Using the post about weddings and rings, answer these questions.
1. Within what span of months does the writer see marriage as the next step?
2. In what three ways was the writer raised to be?
3. How much of the girlfriend's university loans would the writer rather pay off than buy an inanimate object?

*** Opening EXTRACT ***

It is quite possible some may misunderstand my following question/predicament, but please understand, I am looking for clarity and understanding. I don't have older brothers or sisters whom I can ask, and while I have spoken directly and openly with my gf, some of these questions/inquiries are not for her to explain.

Anyway, here it goes...

We (my gf and I) communicate openly and understand each other very well, we live together, and are a great team. While we might not be ready today, I have the feeling we are a great couple and marriage is the next step to take in our lives (in the next 12-24 months).

Where we aren't on the exact page is; the chapter about weddings.

I was raised to be frugal, practical, and responsible. My gf has many friends with medium to giant rocks, and had equally extravagant weddings. While my gf isn't demanding or snobbish, I know at some level she wants to have her dream engagement and wedding and her benchmarks are not low, lets say that.

Here is where we diverge in schools of thought. I don't understand wedding rings, or weddings. I would be happy to go to the courthouse and sign a piece of paper and continue on with the fun part, our lives. I can grasp that the man is expected through traditions of chivalry, cultural positioning, family expectations, and historical dowries to be reinterpreted as "the mans role is to offer a ring in genuine proposal".

But everytime I think of spending money on a ring and wedding, all I can think is, "how foolish". I would much rather pay off 10k of her university loans, put a downpayment on a house, or take a memorable trip, than buy an inanimate object. I get even more upset at the false value given to many diamonds. (Thanks Debeer and Tiffanys)

*** Closing EXTRACT ***
*** Opening SUPPLIED MATERIAL ***

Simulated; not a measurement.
{"reaction": "TaH4 → TaH3 + H", "what": "Loss of H from tantalum tetrahydride as a radical, in the gas", "about": "Each species is calculated as one uncharged molecule in vacuum, in its lowest form found, whatever its form in a real solid, liquid or vapour. Molecules are chosen to fill series, and some have never been made.", "series": ["Loss of H from MH4 as a radical, in the gas", "Loss of X from TaX4 as a radical, in the gas", "Loss of H from TaHₙ as a radical, in the gas"], "method": {"program": "The DFT code, in Gaussian basis sets, with all electrons and scalar relativity (X2C).", "structures": "Shapes, conformers and spins were searched with the learned potential OrbMol-v2. The lowest few of each spin were then relaxed in PBE0-D3(BJ), which also gave the harmonic vibrations. That used x2c-TZVPPall on C and H, and the energies' basis on other atoms.", "energies": "Single points on those structures, each with a search for lower electronic states, in x2c-TZVPPall (quadruple zeta from K on) with added diffuse functions, and with no counterpoise correction. Open shells are unrestricted, and so is a singlet where that lowers it. Each species has the spin that is lowest in ωB97M-V, which is the main method. ωB97M(2) is a double hybrid. Its second-order term can fail badly for a partly filled d shell, above all in the first row.", "CCSD(T)": "On restricted Hartree–Fock orbitals, in x2c-TZVPPall, plus MP2's change on going to x2c-QZVPPall with added diffuse functions. Hf to Hg instead have cc-pwCVTZ-PP and cc-pwCVQZ-PP, with core potentials. The valence is correlated, with any shells just under it, and the rest is frozen. It isn't extrapolated to a complete basis.", "thermal_terms": "An ideal gas at 1 bar, of rigid rotors with PBE0-D3(BJ)'s unscaled harmonic vibrations. The entropy of modes under about 100 cm⁻¹ is damped by Grimme's formula. Only one conformer counts, so entropies and free energies of floppy molecules are rough. All the methods share these terms, and the spin–orbit shift.", "charges_and_bond_orders": "Intrinsic charges and spin populations come from the DFT code's own form of intrinsic atomic orbitals, and bond orders are Wiberg–Mayer indices in similar orbitals.", "spin_orbit_coupling": "Its shift is that of self-consistent two-component PBE0, in a triple-zeta basis with spin–orbit core potentials on heavy atoms. A light degenerate radical has its first-order lowering instead, and a free F, Cl or Br atom has its hydride's shift plus that lowering (an atom's from the DFT code's built-in PBE atom)."}, "check_against_measurements": "This reaction counts as unchecked, as the check had too few cases like it. On 30 measured transition metals' bond enthalpies (nearly all to F, Cl or methyl, and none of them to Zr or Hf), ωB97M-V is off by a mean of 18 kJ/mol (4.8%), and passes the marks that were set beforehand.", "check_of_the_search": "Of 139 random reactions that were searched again, with 2.5 times the effort and other random starts, 0 of 263 species and 2 of 32 saddles came out over 4 kJ/mol lower. The largest fall in a barrier was 41 kJ/mol (13%). The reaction enthalpies moved by a mean of 0.1 kJ/mol (0.04%). That leaves out 1 whose repeat hadn't ended.", "doubts": ["Some of these results are doubtful; see the notes after them."], "products_less_reactants": {"enthalpy_at_298_K_kJ_per_mol": {"ωB97M-V": 306.2, "PBE0-D3(BJ)": 292.2, "r²SCAN-D4": 296.0, "ωB97M(2)": 301.9, "CCSD(T)": 302.4}, "agreement": "The 5 values agree on its sign. They span 14 kJ/mol, or 5% of ωB97M-V's.", "its_parts_kJ_per_mol": {"ωB97M-V electronic energy": 324.0, "spin–orbit shift": -4.5, "PBE0-D3(BJ) zero-point energy": -19.6, "heating to 298 K": 6.3}, "PBE0-D3(BJ)_entropy_at_298_K_J_per_mol_K": 115, "ωB97M-V_Gibbs_energy_at_1_bar_kJ_per_mol": {"298 K": 272, "500 K": 249, "700 K": 225}, "D3(BJ)_dispersion's_part_of_PBE0's_value_kJ_per_mol": 1.4}, "the_broken_bond_in_PBE0-D3(BJ)": {"ligand": "H", "distances_Å": {"Ta–H": 1.76}, "bond_order": 0.93, "relaxed_force_constant_N_per_m": 204, "ligand's_intrinsic_charge_e": -0.28, "ligand's_Bader_charge_e": -0.49, "electronic_energy_to_part_the_unrelaxed_fragments_kJ_per_mol": 318, "their_relaxation_afterwards_kJ_per_mol": {"the rest": -9, "the ligand": 0}}, "ceilings_on_the_rate": {"method": "A rough ceiling, as no path was searched: the equilibrium constant, times the rate at which the two products would rejoin if every collision of hard spheres 5 Å across did so, and at most kT/h. A barrier to rejoining, a change of spin or the need to line up makes the real rate lower, perhaps by powers of ten. It's the forward rate alone, in the high-pressure limit, so a small molecule at a reactor's pressure can be far slower, and a surface far faster. The rates aren't checked against measurements, and an error of 10 kJ/mol changes one 8-fold at 300 °C. The methods share their entropies, whose error can be tenfold too, and isn't in the spread.", "200 °C": {"log10_of_the_rate_per_s": {"ωB97M-V": -17.2, "PBE0-D3(BJ)": -15.7, "r²SCAN-D4": -16.1, "ωB97M(2)": -16.7, "CCSD(T)": -16.8}, "spread_across_methods_in_powers_of_ten": 1.5, "in_ωB97M-V": {"set_by": "the products' parting", "ΔH_kJ_per_mol": 308, "log10_of_the_prefactor_of_exp(−ΔH/RT)_per_s": 16.8}}, "300 °C": {"log10_of_the_rate_per_s": {"ωB97M-V": -11.3, "PBE0-D3(BJ)": -10.1, "r²SCAN-D4": -10.4, "ωB97M(2)": -10.9, "CCSD(T)": -11.0}, "spread_across_methods_in_powers_of_ten": 1.3, "in_ωB97M-V": {"set_by": "the products' parting", "ΔH_kJ_per_mol": 309, "log10_of_the_prefactor_of_exp(−ΔH/RT)_per_s": 16.9}}, "400 °C": {"log10_of_the_rate_per_s": {"ωB97M-V": -7.2, "PBE0-D3(BJ)": -6.1, "r²SCAN-D4": -6.4, "ωB97M(2)": -6.8, "CCSD(T)": -6.9}, "spread_across_methods_in_powers_of_ten": 1.1, "in_ωB97M-V": {"set_by": "the products' parting", "ΔH_kJ_per_mol": 310, "log10_of_the_prefactor_of_exp(−ΔH/RT)_per_s": 16.9}}}, "species": [{"species": "TaH4", "name": "tantalum tetrahydride", "formula": "H4Ta", "spin": "doublet", "⟨S²⟩_in_ωB97M-V": 0.754, "starts_relaxed": {"by the learned potential": 16, "by DFT, until clearly higher": 5}, "in_PBE0-D3(BJ)": {"bonds_to_the_centre": [{"ligand": "H", "count": 4, "distances_Å": {"Ta–H": 1.76}, "bond_order": 0.93, "relaxed_force_constant_N_per_m": 204, "ligand's_intrinsic_charge_e": -0.28}], "angles_degrees": {"H–Ta–H": [107, 111]}, "centre's_charge_e": {"intrinsic": 1.1, "Bader": 1.96}, "centre's_intrinsic_spin_population": 1.11, "dipole_moment_D": 0.0, "highest_filled_level_eV": -5.73, "orbital_gap_eV": 2.76, "zero_point_energy_kJ_per_mol": 61.3, "entropy_at_298_K_J_per_mol_K": 252, "strongest_harmonic_infrared_bands_[cm⁻¹,km/mol]": [[503, 138], [537, 308], [1858, 546], [1870, 403]], "atoms_Å": "Ta 0.000 0.000 0.000; H 0.649 -1.393 -0.857; H 1.017 1.416 -0.240; H -0.048 -0.294 1.735; H -1.618 0.271 -0.639"}}, {"species": "TaH3", "name": "tantalum trihydride", "formula": "H3Ta", "spin": "triplet", "⟨S²⟩_in_ωB97M-V": 2.006, "spins_tried": ["singlet", "triplet"], "electronic_energies_of_other_low_spins_over_this_one_kJ_per_mol": {"broken-symmetry singlet (a mixture of spins, with ⟨S²⟩ = 0.88 in ωB97M-V)": {"ωB97M-V": 21.2, "PBE0-D3(BJ)": 25.5, "r²SCAN-D4": 14.6, "ωB97M(2)": 25.8}}, "starts_relaxed": {"by the learned potential": 22, "by DFT, until clearly higher": 10}, "in_PBE0-D3(BJ)": {"bonds_to_the_centre": [{"ligand": "H", "count": 1, "distances_Å": {"Ta–H": 1.788}, "bond_order": 0.89, "relaxed_force_constant_N_per_m": 192, "ligand's_intrinsic_charge_e": -0.32}, {"ligand": "H", "count": 2, "distances_Å": {"Ta–H": 1.768}, "bond_order": 0.91, "relaxed_force_constant_N_per_m": 185, "ligand's_intrinsic_charge_e": -0.29}], "angles_degrees": {"H–Ta–H": [117, 122]}, "centre's_charge_e": {"intrinsic": 0.91, "Bader": 1.52}, "centre's_intrinsic_spin_population": 2.12, "dipole_moment_D": 0.13, "highest_filled_level_eV": -5.62, "orbital_gap_eV": 2.86, "zero_point_energy_kJ_per_mol": 41.8, "entropy_at_298_K_J_per_mol_K": 252, "strongest_harmonic_infrared_bands_[cm⁻¹,km/mol]": [[710, 20], [748, 24], [1768, 228], [1813, 374], [1851, 54]], "atoms_Å": "Ta 0.000 0.000 0.000; H -0.351 0.858 -1.528; H -1.211 -0.152 1.278; H 1.575 -0.740 0.307"}}, {"species": "H", "name": "hydrogen atom", "formula": "H", "smiles": "[H]", "spin": "doublet", "⟨S²⟩_in_ωB97M-V": 0.75}], "notes_on_the_results": {"doubts": ["TaH3 has a degenerate ground state, whose spin–orbit lowering (about 10 kJ/mol to first order) is treated only roughly, and may be missed in part or wholly. Every method shares that error.", "The DFT code warned of TaH4 in CCSD(T) (reference not lowest), so that method's value is less sure."]}, "run_times": ["search over shapes, conformers and spins, with the learned potential OrbMol-v2, 2 runs (4 to 5 atoms): 19 s each on 4 vCPUs (AMD EPYC).", "PBE0-D3(BJ) relaxations and vibrations, in the DFT code, 3 runs (1 to 5 atoms): 4 to 1,287 s each on 4 vCPUs (AMD EPYC, Intel Xeon).", "single points in four functionals, with PBE0's charges and bond orders, in the DFT code, 4 runs (1 to 5 atoms): 7 to 178 s each on 4 vCPUs (AMD EPYC, Intel Xeon).", "PBE0 single points without and with spin–orbit coupling, in the DFT code, 3 runs (1 to 5 atoms): 3 to 25 s each on 4 vCPUs (AMD EPYC).", "CCSD(T) in a triple-zeta basis, and MP2 in a quadruple-zeta one, in the DFT code, 2 runs (4 to 5 atoms): 46 to 78 s each on 8 vCPUs (AMD EPYC).", "CCSD(T) in a triple-zeta basis, and MP2 in a quadruple-zeta one, in the DFT code (1 atoms): 2 s on 4 vCPUs (AMD EPYC).", "PBE0-D3(BJ) single points of the two unrelaxed fragments, in the DFT code (4 atoms): 14 s on 4 vCPUs (AMD EPYC)."]}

*** Closing SUPPLIED MATERIAL ***

ANSWER BELOW →
1. In the next 12-24 months.
2. Frugal, practical, and responsible.
3. 10k.